Please reproduce the entries below exactly, starting at the first line and ending with the line that holds "Sn5Se6 (C2/m), relaxed in LDA".

################

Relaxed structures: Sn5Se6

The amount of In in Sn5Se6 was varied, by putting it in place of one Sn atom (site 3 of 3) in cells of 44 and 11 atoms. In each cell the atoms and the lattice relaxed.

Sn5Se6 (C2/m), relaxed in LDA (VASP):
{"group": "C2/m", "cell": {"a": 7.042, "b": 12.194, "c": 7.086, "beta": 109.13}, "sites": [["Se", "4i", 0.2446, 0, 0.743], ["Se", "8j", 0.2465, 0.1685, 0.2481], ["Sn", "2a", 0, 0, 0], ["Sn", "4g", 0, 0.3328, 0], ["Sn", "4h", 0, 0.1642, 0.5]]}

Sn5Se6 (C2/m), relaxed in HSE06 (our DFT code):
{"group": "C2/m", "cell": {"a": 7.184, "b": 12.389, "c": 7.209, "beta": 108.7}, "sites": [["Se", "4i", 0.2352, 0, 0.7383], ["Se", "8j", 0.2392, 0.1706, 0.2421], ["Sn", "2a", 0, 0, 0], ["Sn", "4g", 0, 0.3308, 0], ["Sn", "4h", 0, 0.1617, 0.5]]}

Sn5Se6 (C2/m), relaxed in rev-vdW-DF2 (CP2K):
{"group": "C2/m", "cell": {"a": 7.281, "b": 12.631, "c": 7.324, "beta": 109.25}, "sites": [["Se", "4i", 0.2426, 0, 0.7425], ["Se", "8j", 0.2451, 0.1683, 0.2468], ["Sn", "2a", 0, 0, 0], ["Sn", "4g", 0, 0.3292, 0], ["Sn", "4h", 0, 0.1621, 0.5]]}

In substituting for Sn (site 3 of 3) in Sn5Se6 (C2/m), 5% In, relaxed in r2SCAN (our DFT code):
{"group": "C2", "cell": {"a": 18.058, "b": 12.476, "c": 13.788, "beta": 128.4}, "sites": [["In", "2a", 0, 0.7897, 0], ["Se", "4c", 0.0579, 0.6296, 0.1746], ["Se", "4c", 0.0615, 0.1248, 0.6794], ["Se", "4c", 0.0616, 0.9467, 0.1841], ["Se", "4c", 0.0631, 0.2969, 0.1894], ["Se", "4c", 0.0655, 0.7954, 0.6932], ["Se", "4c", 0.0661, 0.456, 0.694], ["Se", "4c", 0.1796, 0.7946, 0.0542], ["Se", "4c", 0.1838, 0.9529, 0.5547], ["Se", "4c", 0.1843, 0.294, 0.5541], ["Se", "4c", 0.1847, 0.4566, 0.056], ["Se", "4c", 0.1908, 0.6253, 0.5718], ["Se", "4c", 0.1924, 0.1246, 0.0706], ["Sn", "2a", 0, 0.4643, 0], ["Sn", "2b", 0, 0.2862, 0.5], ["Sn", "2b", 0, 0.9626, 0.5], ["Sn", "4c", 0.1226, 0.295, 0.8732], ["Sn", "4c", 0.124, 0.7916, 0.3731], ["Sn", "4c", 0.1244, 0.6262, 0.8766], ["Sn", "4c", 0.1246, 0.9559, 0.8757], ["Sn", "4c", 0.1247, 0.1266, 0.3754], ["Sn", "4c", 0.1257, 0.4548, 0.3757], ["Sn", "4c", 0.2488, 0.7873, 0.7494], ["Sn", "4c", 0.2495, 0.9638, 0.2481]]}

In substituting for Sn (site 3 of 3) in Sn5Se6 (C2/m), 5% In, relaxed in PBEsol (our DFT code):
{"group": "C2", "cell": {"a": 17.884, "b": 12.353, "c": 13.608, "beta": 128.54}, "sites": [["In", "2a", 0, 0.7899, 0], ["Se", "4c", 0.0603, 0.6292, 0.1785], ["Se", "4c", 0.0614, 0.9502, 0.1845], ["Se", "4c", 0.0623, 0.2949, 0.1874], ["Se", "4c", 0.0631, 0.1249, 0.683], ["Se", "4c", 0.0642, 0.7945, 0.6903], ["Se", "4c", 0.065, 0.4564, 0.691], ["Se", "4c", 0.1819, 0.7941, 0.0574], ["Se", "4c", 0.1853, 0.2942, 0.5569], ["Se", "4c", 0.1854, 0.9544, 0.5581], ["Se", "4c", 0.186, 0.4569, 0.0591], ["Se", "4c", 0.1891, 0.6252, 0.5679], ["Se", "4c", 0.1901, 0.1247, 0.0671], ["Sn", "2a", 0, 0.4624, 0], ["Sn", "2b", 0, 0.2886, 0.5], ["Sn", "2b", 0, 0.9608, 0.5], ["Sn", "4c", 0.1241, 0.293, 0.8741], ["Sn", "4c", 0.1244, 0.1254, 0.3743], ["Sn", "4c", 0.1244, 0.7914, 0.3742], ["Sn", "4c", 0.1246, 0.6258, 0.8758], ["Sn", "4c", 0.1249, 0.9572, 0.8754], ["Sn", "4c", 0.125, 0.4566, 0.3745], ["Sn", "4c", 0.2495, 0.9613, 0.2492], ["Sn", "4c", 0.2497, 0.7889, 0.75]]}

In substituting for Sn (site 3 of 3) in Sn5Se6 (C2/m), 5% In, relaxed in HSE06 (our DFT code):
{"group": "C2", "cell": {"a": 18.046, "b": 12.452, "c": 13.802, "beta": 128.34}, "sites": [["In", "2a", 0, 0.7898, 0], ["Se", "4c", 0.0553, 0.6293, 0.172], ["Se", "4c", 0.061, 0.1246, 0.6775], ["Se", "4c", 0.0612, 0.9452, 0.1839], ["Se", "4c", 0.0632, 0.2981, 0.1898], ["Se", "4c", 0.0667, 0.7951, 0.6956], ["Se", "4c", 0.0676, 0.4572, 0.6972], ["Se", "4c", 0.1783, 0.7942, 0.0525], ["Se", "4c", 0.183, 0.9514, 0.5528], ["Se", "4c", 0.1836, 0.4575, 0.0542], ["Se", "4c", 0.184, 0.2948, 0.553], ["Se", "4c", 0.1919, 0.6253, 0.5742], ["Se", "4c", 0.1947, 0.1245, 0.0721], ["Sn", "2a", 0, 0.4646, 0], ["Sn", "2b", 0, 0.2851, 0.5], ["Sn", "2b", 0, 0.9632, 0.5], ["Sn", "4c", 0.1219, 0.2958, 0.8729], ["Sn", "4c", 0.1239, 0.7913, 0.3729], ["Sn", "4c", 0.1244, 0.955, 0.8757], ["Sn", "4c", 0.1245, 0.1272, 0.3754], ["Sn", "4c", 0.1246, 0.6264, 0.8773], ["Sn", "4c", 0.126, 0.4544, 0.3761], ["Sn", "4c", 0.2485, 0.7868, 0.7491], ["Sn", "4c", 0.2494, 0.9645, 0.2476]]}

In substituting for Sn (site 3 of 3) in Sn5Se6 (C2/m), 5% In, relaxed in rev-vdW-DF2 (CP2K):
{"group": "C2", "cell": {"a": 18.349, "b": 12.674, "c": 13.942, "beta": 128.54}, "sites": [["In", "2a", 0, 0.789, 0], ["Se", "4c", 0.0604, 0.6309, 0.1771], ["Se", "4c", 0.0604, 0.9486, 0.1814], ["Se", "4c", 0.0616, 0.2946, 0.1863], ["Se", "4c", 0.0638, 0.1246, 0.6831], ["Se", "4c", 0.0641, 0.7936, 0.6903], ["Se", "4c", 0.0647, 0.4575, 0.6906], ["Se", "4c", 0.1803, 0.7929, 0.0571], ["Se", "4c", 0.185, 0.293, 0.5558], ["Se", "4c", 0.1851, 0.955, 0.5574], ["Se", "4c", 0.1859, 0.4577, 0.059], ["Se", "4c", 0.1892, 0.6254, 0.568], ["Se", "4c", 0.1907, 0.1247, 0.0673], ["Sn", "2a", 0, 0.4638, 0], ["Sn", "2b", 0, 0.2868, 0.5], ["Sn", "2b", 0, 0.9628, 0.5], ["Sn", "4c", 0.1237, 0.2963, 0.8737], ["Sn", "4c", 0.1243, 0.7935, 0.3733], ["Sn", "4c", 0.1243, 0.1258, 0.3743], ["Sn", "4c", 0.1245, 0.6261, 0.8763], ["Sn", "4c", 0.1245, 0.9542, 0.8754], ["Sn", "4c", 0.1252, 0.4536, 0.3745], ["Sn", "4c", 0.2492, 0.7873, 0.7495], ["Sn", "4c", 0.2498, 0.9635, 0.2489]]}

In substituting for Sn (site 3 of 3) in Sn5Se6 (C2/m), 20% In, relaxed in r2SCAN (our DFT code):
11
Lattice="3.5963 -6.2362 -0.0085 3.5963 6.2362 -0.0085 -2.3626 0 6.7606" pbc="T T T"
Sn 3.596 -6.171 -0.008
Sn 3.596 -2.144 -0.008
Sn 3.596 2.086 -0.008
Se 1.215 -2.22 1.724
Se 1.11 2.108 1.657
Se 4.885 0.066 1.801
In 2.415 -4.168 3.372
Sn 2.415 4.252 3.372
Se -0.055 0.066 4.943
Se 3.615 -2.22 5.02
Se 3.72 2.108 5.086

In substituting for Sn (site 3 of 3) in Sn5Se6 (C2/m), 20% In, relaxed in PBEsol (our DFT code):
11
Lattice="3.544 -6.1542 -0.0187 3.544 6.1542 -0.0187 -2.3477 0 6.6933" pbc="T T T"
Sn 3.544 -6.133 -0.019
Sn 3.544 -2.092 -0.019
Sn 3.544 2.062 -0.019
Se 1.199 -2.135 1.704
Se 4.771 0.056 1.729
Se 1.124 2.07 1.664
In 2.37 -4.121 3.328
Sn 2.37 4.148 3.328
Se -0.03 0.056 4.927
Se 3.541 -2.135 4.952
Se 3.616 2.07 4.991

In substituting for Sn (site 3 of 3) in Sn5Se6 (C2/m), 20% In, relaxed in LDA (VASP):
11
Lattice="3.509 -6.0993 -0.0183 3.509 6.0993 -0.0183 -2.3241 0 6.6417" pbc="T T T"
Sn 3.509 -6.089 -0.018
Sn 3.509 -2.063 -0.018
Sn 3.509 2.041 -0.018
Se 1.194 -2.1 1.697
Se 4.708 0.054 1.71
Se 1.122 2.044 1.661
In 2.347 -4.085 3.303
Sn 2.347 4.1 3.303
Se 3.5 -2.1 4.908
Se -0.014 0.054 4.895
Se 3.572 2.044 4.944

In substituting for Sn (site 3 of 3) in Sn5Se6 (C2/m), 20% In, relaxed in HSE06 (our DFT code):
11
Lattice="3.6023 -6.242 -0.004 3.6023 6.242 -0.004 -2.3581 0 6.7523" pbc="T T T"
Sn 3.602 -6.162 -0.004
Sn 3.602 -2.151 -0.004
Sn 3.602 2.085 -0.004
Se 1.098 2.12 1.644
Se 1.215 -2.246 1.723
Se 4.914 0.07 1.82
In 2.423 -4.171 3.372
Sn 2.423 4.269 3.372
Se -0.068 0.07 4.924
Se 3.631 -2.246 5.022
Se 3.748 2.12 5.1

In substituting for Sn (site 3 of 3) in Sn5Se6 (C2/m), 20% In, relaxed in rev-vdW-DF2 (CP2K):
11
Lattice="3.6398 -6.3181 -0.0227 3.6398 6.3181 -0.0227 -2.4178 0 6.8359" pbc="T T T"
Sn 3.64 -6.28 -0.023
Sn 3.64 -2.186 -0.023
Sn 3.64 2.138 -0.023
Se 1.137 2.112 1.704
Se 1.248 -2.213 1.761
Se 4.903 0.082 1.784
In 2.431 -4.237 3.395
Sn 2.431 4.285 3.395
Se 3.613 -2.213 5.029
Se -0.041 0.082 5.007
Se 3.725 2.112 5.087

################

__SOLUTION TO THE EXERCISE__:
Relaxed structures: Sn5Se6

The amount of In in Sn5Se6 was varied, by putting it in place of one Sn atom (site 3 of 3) in cells of 44 and 11 atoms. In each cell the atoms and the lattice relaxed.

Sn5Se6 (C2/m), relaxed in LDA (VASP):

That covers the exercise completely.